### What to produce
In the news report on Richard Engel's kidnapping in Syria, near which town was the unknown location where he and his crew were taken believed to be?
Source document: Begin
Kidnapped US journalist Engel free after Syria firefight



WASHINGTON, Joseph Krauss- NBC correspondent Richard Engel and his production crew have escaped captors in Syria after a five-day abduction at the hands of pro-regime militiamen who tormented them with mock executions.
Engel told NBC from the safety of Turkey that he and his team had regained their freedom on Monday after two of their captors were killed in a firefight with Syrian rebels opposing President Bashar al-Assad's regime.



Engel, 39, is one of the highest-profile US journalists to report from Syria, where rebels have been fighting to overthrow Assad in a civil war that, according to activists, has claimed some 43,000 lives.
He and other unnamed employees and reporters went missing shortly after crossing into Syria from Turkey on Thursday.
Engel said they were traveling with a group of Syrian rebels when 15 gunmen "jumped out of the trees and bushes" and captured them.
The kidnappers hustled Engel and his crew into the back of a truck and took them to an unknown location believed to be near the town of Ma'arrat Misrin, NBC said. They were blindfolded and bound but otherwise unharmed.
In his first interview after being released, Engel said his captors were members of the pro-government militia called the "shabiha", a fearsome group of plainclothes enforcers accused of several massacres during the uprising.
Engel, a former employee of Agence France-Presse in the Middle East, said they were not physically mistreated, but suffered "a lot of psychological torture" at the hands of their masked abductors, who threatened to kill them.
"They made us choose which one of us would be shot first. When we refused, there were mock shootings... They fired the gun up in the air. It can be a very traumatic experience."
Engel was told his captors were trained by Iran and allied with the Lebanese Hezbollah movement and that they wanted to exchange them for four Iranian agents, two Lebanese individuals and others held by the Syrian rebels.
"They were going to bring us to a Hezbollah stronghold inside Syria... We were on our way there when we ran into this rebel checkpoint."
A shootout ensued in which rebels shot dead two of his captors. Engel and his crew were freed unharmed shortly thereafter and made their way back across the border into Turkey, where they arrived in good health.
NBC said there was no claim of responsibility, no contact with the captors and no ransom paid.
The Assad regime is a close ally of both Iran and Hezbollah, and Syrian rebels have accused both of aiding the government's brutal crackdown.
The Ahrar Al-Sham Brigades said in a statement that they had freed five foreign journalists who were "held by an armed gang connected to the regime."
The statement named Engel and four others: a Turk, a British Jordanian, another American, and a German Syrian.
A short video clip posted on the group's website along with the statement shows the liberated Engel sitting cross-legged with his crew, happy and joking shortly after their liberation, presumably still inside Syria.
The London-based Syrian Observatory for Human Rights said there had been "an exchange of fire" between Ahrar Al-Sham fighters manning a checkpoint to the west of Ma'arrat Misrin and a group of armed men.
"The armed men fled and left the vehicle, in which the journalists were found." It quoted "a person who participated in the release operation" as saying that "pro-regime armed men were responsible for the kidnapping."
Source document: End
Dataset excerpt: Begin
0.6379], ["O", 0.1523, 0.5771, 0.7466], ["O", 0.171, 0.8257, 0.9653], ["O", 0.7224, 0.6582, 0.7772], ["Ta", 0.3324, 0.7831, 0.8871], ["Si", 0.1974, 0.1179, 0.9439], ["Si", 0.9251, 0.2047, 0.7074], ["O", 0.684, 0.9046, 0.849], ["O", 0.4762, 0.4807, 0.6326], ["O", 0.3033, 0.6191, 0.9651], ["O", 0.7581, 0.2994, 0.8266], ["O", 0.4983, 0.2278, 0.9158], ["Ta", 0.1404, 0.0766, 0.7762], ["O", 0.4104, 0.7093, 0.858], ["O", 0.6533, 0.337, 0.9643], ["O", 0.2009, 0.6135, 0.6838], ["Ta", 0.119, 0.4046, 0.7683], ["O", 0.7699, 0.8072, 0.8958], ["O", 0.9358, 0.5879, 0.6914], ["O", 0.4478, 0.4798, 0.9634], ["O", 0.9428, 0.6786, 0.9079], ["O", 0.4989, 0.8521, 0.6858], ["O", 0.3801, 0.3829, 0.849]]}, "definitions": "The barrier for holes is the channel's valence edge less the insulator's, and that for electrons is the insulator's conduction edge less the channel's. By our own rule, the glass's valence edge passes over one filled level for every 20 anions, which in oxides usually puts it 0.2 to 0.7 eV under the highest, and with nitrogen can put it further. Its conduction edge passes over up to as many empty levels that are spread over fewer than ten atoms.", "run_times": ["r²SCAN and HSE06 on the channel's crystal (8 atoms): 8 s on 16 vCPUs (Intel Xeon).", "melt, quench and vibrations of the glass with PET-MAD, 6 runs (99 atoms): 1,942 to 2,043 s each on 4 vCPUs (AMD EPYC).", "r²SCAN relaxation of the glass in the DFT code, 6 runs (99 atoms): 217 to 488 s each on 16 vCPUs (AMD EPYC, Intel Xeon).", "levels of the glass in the DFT code, once with HSE06 and twice with dielectric-dependent PBE0, 6 runs (99 atoms): 219 to 528 s each on 16 vCPUs (AMD EPYC, Intel Xeon).", "melt and quench of the insulator on the channel with PET-MAD, 10 runs (279 atoms): 925 to 2,031 s each on 16 vCPUs (AMD EPYC, Intel Xeon).", "r²SCAN relaxation of the stack in the DFT code, 10 runs (375 atoms): 217 to 557 s each on 16 vCPUs (AMD EPYC, Intel Xeon)."]}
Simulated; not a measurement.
{"film": "TaSi2", "face": "TaSi₂(10-12)", "precursor": "TaBr5", "co_reactants": ["SiH2I2"], "about": "A calculated cycle of thermal atomic layer deposition (ALD), in growth on one face of the film itself, so it says nothing of nucleation on another material. Its values are calculated, and use a measurement only where they say so. The precursor and the process may never have been tried, and volatility wasn't calculated. * marks an adsorbed species, (g) a gas and (s) a solid. Formulas show which atoms are joined, and no multiple bonds.", "caveat": "In rev-vdW-DF2's tests of this slab with Cl, CO and an adatom, a finer k-mesh than the energies' moved an energy of adsorption by up to 0.009 eV (0.6%), a wider cell (where the site was the same) by 0.01 eV (0.7%), and more held layers by 0.06 eV (3.8%), where the percentages are of those energies' mean size.", "series": ["Thermal ALD on TaSi₂(10-12) with SiH2I2, in which the metal's precursor changes", "Thermal ALD on TaSi₂(10-12) from TaBr5, in which the co-reactant changes", "Thermal ALD from TaBr5 and SiH2I2, in which the film or its face changes"], "conditions": "TaBr5 at 10 Pa for 2 s, then SiH2I2 at 100 Pa for 10 s, each followed by 5 s in vacuum.", "method": {"slab": "The slab was cut from the crystal at rev-vdW-DF2's lattice (a = 4.800, c = 6.586 Å), and is 7.6 Å thick, with its lowest 52% of atoms held and Si outermost. In rev-vdW-DF2 it had the lowest surface energy of 24 endings of 6 low-index faces that aren't polar, each in its smallest cell, at chemical potentials midway between those of the film's equilibria with its two neighbouring solids.", "dft": "Plane-wave PAW DFT in our DFT code. Each adsorbed fragment and each step was calculated alone on a slab about 11 to 14 Å wide. Learned potentials proposed poses and paths, and rev-vdW-DF2 gave the structures and the adsorbates' harmonic vibrations. r²SCAN+rVV10, optB88-vdW and RPBE are single points on those. optB88-vdW is close kin to rev-vdW-DF2, so their agreement shows little. RPBE has no dispersion, and can leave a molecule unbound on those structures, which acts as a false barrier to its landing, so its kinetics means little for bulky precursors.", "network": "The steps were listed by rule: the loss of each ligand, the scissions of small fragments, chosen transfers of H and of ligands, and the ways to volatile products. A step outside that list may be faster. A metal complex or silane that any of our cycles doses is taken only in the pose in which it lands, even where a step makes it on the face. Some have a form that is lower by 0.2 to about 2 eV, so such a step can be far too slow.", "rates": "Harmonic transition-state theory, on the adsorbates' own modes less a saddle's lowest, with those under 50 cm⁻¹ raised to that, and ideal gases with their full entropy. There's no tunnelling, and equivalent paths count once. Diffusion and a molecule's landing in its adsorbed state are assumed to have no barrier. An atom joins or leaves a solid, with no barrier, as a bare adatom. On a flat face a lone one usually lies well above the solid, so the last ligand may leave more easily at a real step or island. A metal atom can also do so with one of the face's O, as at a kink, and in a further run with one halogen. Either can give etching, which may or may not be real. Where DFT's layers of a compound film's own elements, or of Al or Zn, gather into islands, atoms also pass straight between those and the solids, which can speed etching as well as growth, though a step's values are a lone adatom's. Other atoms first have to leave theirs.", "simulation": "Our own mean-field rate equations, with 15 sites a nm² and nothing fitted to measurements, ran from the clean face until the cycles repeated, or for 20 to 100 cycles. A longer run, or shorter time steps, can 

2.007], [-4.013, 0.0, 2.007], [0.0, 0.0, 2.007], [-8.027, 0.0, 2.007], [-4.013, 4.257, 4.013], [0.0, 4.257, 4.013], [-8.027, 4.257, 4.013], [-2.007, 2.838, 4.013], [-10.033, 2.838, 4.013], [-6.02, 2.838, 4.013], [-2.007, 1.419, 6.02], [-10.033, 1.419, 6.02], [-6.02, 1.419, 6.02], [0.0, 0.0, 6.02], [-8.027, 0.0, 6.02], [-4.013, 0.0, 6.02], [-9.96, 2.855, 7.981], [-2.054, 2.974, 7.994], [-5.968, 2.855, 7.971], [-7.957, 4.29, 8.089], [0.055, 4.267, 8.066], [-4.046, 4.397, 8.133], [-9.782, 1.211, 9.801], [-5.979, 1.301, 9.897], [-2.094, 1.403, 9.954], [0.01, 0.108, 10.05], [-7.848, 5.378, 10.248], [-3.991, -0.108, 10.248], [-1.611, 3.779, 10.576], [-9.579, 3.913, 11.315], [-5.739, 4.29, 11.432], [-8.497, 1.826, 11.836], [-5.671, 2.019, 12.183], [-2.819, 1.935, 12.307], [-11.767, 4.762, 12.359], [-2.266, 4.264, 12.91], [-0.596, 1.309, 13.163], [-9.723, 0.14, 13.325], [-7.187, 5.451, 13.162], [-4.316, -0.091, 13.223], [-10.53, 2.541, 13.618], [-7.575, 3.072, 13.741], [-6.094, 1.664, 15.124], [-3.051, 1.603, 15.24], [-12.052, 4.391, 15.365], [-9.088, 4.451, 15.376], [-2.837, 4.391, 15.306], [-5.708, 4.488, 15.361], [-0.172, 1.552, 15.536], [-9.111, 1.554, 15.787], [-10.64, 3.048, 17.422], [-7.335, 0.144, 17.258], [-4.471, 2.98, 17.25], [-1.567, 0.156, 17.375], [-7.357, 3.047, 17.232], [-4.435, 0.218, 17.253], [-1.604, 3.013, 17.372], [-10.652, 0.113, 17.438], [-8.908, 1.589, 19.162], [-5.961, 4.419, 19.244], [-3.063, 1.596, 19.286], [-12.138, 4.424, 19.344], [-8.887, 4.418, 19.152], [-5.971, 1.587, 19.219], [-3.112, 4.433, 19.258], [-12.089, 1.608, 19.294], [-10.392, 3.009, 21.038], [-7.45, 0.168, 21.155], [-4.598, 2.993, 21.231], [-1.62, 0.179, 21.152], [-7.449, 2.998, 21.169], [-4.602, 0.172, 21.216], [-1.626, 3.013, 21.167], [-10.399, 0.17, 21.022]]}}, {"contact_face": "(110)", "contact_strains_percent": [-0.0, -0.0], "area_angstrom2": 45.6, "formula": "Ge51In9Pt31", "electron_barrier_eV": 0.68, "hole_barrier_eV": -0.02, "interface_energy_J_per_m2": 0.13, "depth_of_the_deepest_atom_whose_bonding_differs_from_the_bulks_angstrom": 3.8, "k_mesh": [4, 4, 1], "largest_force_eV_per_angstrom": 0.049, "relaxation_settled": true, "thickest_mixed_layer_angstrom": 4.9, "contact_atoms": 40, "contact_atoms_over_3.6_angstrom_from_the_semiconductors": 19, "structure_from_the_learned_potential": {"lattice_angstrom": [[4.013, 5.676, 0.0], [-4.013, 5.676, 0.0], [0.9, -1.517, 39.587]], "species": ["Pt", "Pt", "Pt", "Pt", "In", "In", "Pt", "Ge", "Ge", "Pt", "Pt", "Pt", "Pt", "Ge", "Ge", "Ge", "Ge", "Pt", "Ge", "Pt", "Ge", "Ge", "Ge", "Ge", "Ge", "Ge", "Ge", "Ge", "Ge", "Ge", "Ge", "Ge", "Ge", "Ge", "Ge", "Ge", "Ge", "Ge", "Ge", "Ge", "Ge", "Ge", "Ge", "Ge", "Ge", "Ge", "Ge", "Ge", "Ge", "Ge", "Ge", "Ge", "Ge", "Ge", "Ge", "Ge", "Ge", "Ge", "Ge", "Ge", "Ge", "Pt", "Pt", "Ge", "Ge", "In", "Ge", "Pt", "Pt", "Pt", "Pt", "In", "In", "Pt", "Pt", "Pt", "Pt", "Pt", "Pt", "Pt", "Pt", "In", "In", "Pt", "Pt", "Pt", "Pt", "Pt", "Pt", "In", "In"], "cartesian_positions_angstrom": [[3.186, 7.672, -17.719], [3.236, 4.787, -17.717], [-0.928, 4.801, -17.661], [-0.854, 7.636, -17.662], [1.148, 9.056, -16.293], [1.14, 3.467, -16.415], [1.291, 6.229, -16.207], [3.644, 6.182, -15.702], [-1.115, 6.104, -15.542], [1.254, 1.834, -14.339], [0.79, 10.411, -13.788], [0.474, 7.614, -13.931], [0.276, 4.75, -13.831], [2.551, 3.829, -13.422], [-1.32, 2.932, -13.179], [0.636, 0.852, -12.066], [0.683, 6.207, -11.713], [-1.284, 7.857, -11.572], [0.682, 3.661, -10.759], [2.686, 7.645, -10.765], [0.719, 9.322, -11.16], [-1.533, 6.578, -9.451], [4.143, 5.774, -9.669], [-0.192, 4.468, -8.214], [2.05, 8.374, -8.282], [-0.026, 9.776, -7.899], [1.909, 2.849, -8.003], [-2.007, 7.095, -6.02], [2.007, 7.095, -6.02], [-4.013, 5.676, -6.02], [0.0, 5.676, -6.02], [0.0, 9.932, -4.013], [0.0, 4.257, -4.013], [-2.007, 8.514, -4.013], [-2.007, 2.838, -4.013], [-2.007, 7.095, -2.007], [2.007, 7.095, -2.007], [-4.013, 5.676, -2.007], [0.0, 5.676, -2.007], [0.0, 9.932, 0.0], [0.0, 4.257, 0.0], [-2.007, 8.514, 0.0], [-2.007, 2.838, 0.0], [-2.007, 7.095, 2.007], [2.007, 7.095, 2.007], [-4.013, 5.676, 2.007], [0.0, 5.676, 2.007], [0.0, 9.932, 4.013], [0.0, 4.257, 4.013], [-2.007, 8.514, 4.013], [-2.007, 2.838, 4.013], [-2.007, 7.095, 6.02], [2.007, 7.095, 6.02], [-4.013, 5.676, 6.02], [0.0, 5.676, 6.02], [0.259, 4.574, 8.279], [-0.096, 10.241, 8.296], [2.117, 2.851, 8.016], [-2.138, 6.918, 9.877], [1.284, 7.733, 8.363], [-0.545, 2.06, 9.605], [-1.916, 4.442, 9.62], [2.012, 5.633, 9.822], [0.105, 4.786, 11.254], [-0.021, 10.426, 11.242], [2.018, 7.504, 11.989], [-1.954, 7.575, 12.281], [0.146, 3.269, 13.205], [-0.068, 6.163, 13.289], [-0.036, 8.934, 13.191], [0.168, 11.823, 13.284], [2.057, 4.759, 14.664], [-1.953, 4.661, 14.669], [2.066, 7.555, 14.728], [-1.957, 7.579, 14.866], [0.039, 3.318, 16.152], [0.064, 8.999, 16.138], [0.059, 6.128, 16.164], [0.044, 11.805, 16.163], [-1.954, 4.727, 17.575], [2.056, 4.715, 17.563], [2.057, 7.568, 17.58], [-1.954, 7.558, 17.623], [0.029, 11.807, 19.0], [0.073, 6.131, 19.009], [0.056, 3.308, 19.012], [0.046, 8.986, 18.993], [2.054, 7.576, 20.428], [-1.949, 7.54, 20.422], [2.051, 4.709, 20.448], [-1.944, 4.736, 20.449]]}, "structure_relaxed_in_r2scan": {"lattice_angstrom": [[4.013, 5.676, 0.0], [-4.013, 5.676, 0.0], [0.905, -1.535, 39.574]], "species": ["Pt", "Pt", "Pt", "Pt", "In", "In", "Pt", "Ge", "Ge", "Pt", "Pt", "Pt", "Pt", "Ge", "Ge", "Ge", "Ge", "Pt", "Ge", "Pt", "Ge", "Ge", "Ge", "Ge", "Ge", "Ge", "Ge", "Ge", "Ge", "Ge", "Ge", "Ge", "Ge", "Ge", "Ge", "Ge", "Ge", "Ge", "Ge", "Ge", "Ge", "Ge", "Ge", "Ge", "Ge", "Ge", "Ge", "Ge", "Ge", "Ge", "Ge", "Ge", "Ge", "Ge", "Ge", "Ge", "Ge", "Ge", "Ge", "Ge", "Ge", "Pt", "Pt", "Ge", "Ge", "In", "Ge", "Pt", "Pt", "Pt", "Pt", "In", "In", "Pt", "Pt", "Pt", "Pt", "Pt", "Pt", "Pt", "Pt", "In", "In", "Pt", "Pt", "Pt", "Pt", "Pt", "Pt", "In", "In"], "cartesian_positions_angstrom": [[3.152, 7.666, -17.698], [3.196, 4.814, -17.72], [-0.958, 4.819, -17.629], [-0.881, 7.639, -17.657], [1.108, 9.057, -16.281], [1.128, 3.477, -16.433], [1.254, 6.243, -16.162], [3.598, 6.171, -15.659], [-1.127, 6.084, -15.483], [1.242, 1.858, -14.363], [0.783, 10.453, -13.837], [0.534, 7.644, -13.872], [0.302, 4.781, -13.772], [2.573, 3.801, -13.396], [-1.266, 2.956, -13.146], [0.706, 0.858, -12.059], [0.728, 6.196, -11.698], [-1.231, 7.852, -11.516], [0.717, 3.675, -10.713], [2.726, 7.633, -10.732], [0.761, 9.34, -11.166], [-1.524, 6.582, -9.385], [4.173, 5.77, -9.62], [-0.244, 4.467, -8.202], [2.039, 8.343, -8.275], [-0.03, 9.754, -7.894], [1.892, 2.886, -7.974], [-2.007, 7.095, -6.02], [2.007, 7.095, -6.02], [-4.013, 5.676, -6.02], [0.0, 5.676, -6.02], [0.0, 9.932, -4.013], [0.0, 4.257, -4.013], [-2.007, 8.514, -4.013], [-2.007, 2.838, -4.013], [-2.007, 7.095, -2.007], [2.007, 7.095, -2.007], [-4.013, 5.676, -2.007], [0.0, 5.676, -2.007], [0.0, 9.932, 0.0], [0.0, 4.257, 0.0], [-2.007, 8.514, 0.0], [-2.007, 2.838, 0.0], [-2.007, 7.095, 2.007], [2.007, 7.095, 2.007], [-4.013, 5.676, 2.007], [0.0, 5.676, 2.007], [0.0, 9.932, 4.013], [0.0, 4.257, 4.013], [-2.007, 8.514, 4.013], [-2.007, 2.838, 4.013], [-2.007, 7.095, 6.02], [2.007, 7.095, 6.02], [-4.013, 5.676, 6.02], [0.0, 5.676, 6.02], [0.255, 4.588, 8.239], [-0.157, 10.217, 8.283], [2.055, 2.847, 7.98], [-2.128, 6.904, 9.821], [1.364, 7.834, 8.336], [-0.52, 2.077, 9.726], [-1.912, 4.4, 9.563], [1.934, 5.74, 9.828], [0.124, 4.723, 11.25], [-0.058, 10.358, 11.218], [1.97, 7.524, 12.052], [-1.979, 7.533, 12.226], [0.137, 3.226, 13.204], [-0.1, 6.133, 13.25], [-0.101, 8.917, 13.207], [0.141, 11.786, 13.243], [2.025, 4.739, 14.643], [-1.976, 4.628, 14.642], [2.046, 7.526, 14.793], [-1.996, 7.535, 14.886], [0.023, 3.292, 16.151], [0.033, 8.97, 16.126], [0.02, 6.099, 16.148], [0.026, 11.77, 16.152], [-1.976, 4.697, 17.573], [2.03, 4.7, 17.551], [2.036, 7.541, 17.592], [-1.981, 7.539, 17.617], [0.004, 11.794, 19.018], [0.048, 6.112, 19.012], [0.037, 3.298, 19.03], [0.026, 8.972, 18.996], [2.032, 7.578, 20.423], [-1.974, 7.514, 20.396], [2.02, 4.695, 20.453], [-1.966, 4.724, 20.455]]}}], "notes_on_the_results": {"notes": ["at hole barriers under 0.02 eV the Fermi level is inside r²SCAN's own valence band, whose holes may hold the barrier up", "in all of its cells the two crystals have mixed, so the interface isn't abrupt: the barrier there is that of the mixed layer found, and not of the contact's own crystal and face, and the interface energy includes the heat of that reaction, as far as this thin cell and short search let it go", "the search could add or remove atoms at the chemical potentials given, as if from a reservoir, and the interface energy includes what that gained; had the two crystals been their only source, with pure elements left over, the same cells would give 0.18 J/m², or less if those elements reacted in turn"]}, "run_times": ["structure search with the learned potential PET-MAD, 4 runs (91 to 146 atoms): 496 to 934 s each on 16 vCPUs (AMD EPYC, Intel Xeon).", "r²SCAN relaxation in our DFT code, 3 runs (91 to 146 atoms): 215 to 316 s each on 16 vCPUs (Intel Xeon).", "r²SCAN single point in our DFT code (146 atoms): 731 s on 60 vCPUs (Intel Xeon).", "r²SCAN single point in our DFT code, 2 runs (91 to 134 atoms): 182 to 191 s each on 16 vCPUs (AMD EPYC)."]}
Dataset excerpt: End
### Written response
Ma'arrat Misrin